Elle King (born Tanner Elle Schneider; July 3, 1989) is an American singer, songwriter, and actress. Her musical style encompasses country, soul, rock and blues. In 2012, King released her debut EP, The Elle King EP, on RCA and Fat Possum Records. The EP track “Playing for Keeps” is the theme song for VH1’s Mob Wives Chicago series. She released her debut album, Love Stuff on February 17, 2015. The album produced the US top 10 single “Ex’s & Oh’s,” which earned her two Grammy nominations. King has also toured with acts such as Of Monsters and Men, Train and Michael Kiwanuka. She is the daughter of comedian Rob Schneider and former model London King.
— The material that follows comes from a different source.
# Approximate values from a learned model for possibly hypothetical materials (not calculations)

hexagonal hafnium(10-10)/cubic titanium nitride (100) stack by ML-r2SCAN+rVV10 (remark: this method failed a lab check) → work of separation (WoS) 3.14 J/m^2
cubic V3Sb(110)/rhombohedral indium fluoride (10-14) stack by ML-r2SCAN+rVV10 (remark: this method failed a lab check) → work of separation (WoS) 3.67 J/m^2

King was born in Los Angeles, California, United States, to mother London King, a former model, and father, former SNL cast member Rob Schneider. Her parents divorced and her mother remarried. She grew up living in southern Ohio, between Wellston and Columbus. When she was 9 her stepfather, Justin Tesa,[3] gave her a record by all-girl hard-rock band The Donnas; she views this as the pivotal moment when she decided she wanted to be a musician. Around this time, she also started listening to The Runaways and Blondie, and she made her acting debut alongside her father in the movie Deuce Bigalow: Male Gigolo. Three years later, at 13, King started playing guitar, immersing herself in the music of Otis Redding, the Yeah Yeah Yeahs, Etta James, Aretha Franklin, Al Green, Hank Williams, Johnny Cash, AC/DC (she has the band’s logo tattooed on her bicep), and Earl Scruggs. Her interest in the country and bluegrass of Hank Williams and Earl Scruggs inspired her to learn the banjo. During her teenage years, she attended Buck’s Rock camp in Connecticut, where she starred in a number of musicals. King plays guitar and banjo.

King spent her teenage years in New York City, but she has also lived in Los Angeles, Philadelphia, and Copenhagen, Denmark. Upon graduating from Elisabeth Irwin High School she moved to Philadelphia to matriculate at University of the Arts, studying painting and film. During these college years she had an artistic epiphany seeing a live show where the band onstage used a banjo purely for accompaniment purposes, eschewing the bluegrass and country musical vocabulary traditionally associated with the instrument. King then began to use the banjo as a compositional tool. After college, she briefly lived in Copenhagen and Los Angeles, before moving back to New York where she currently resides in Bushwick, Brooklyn.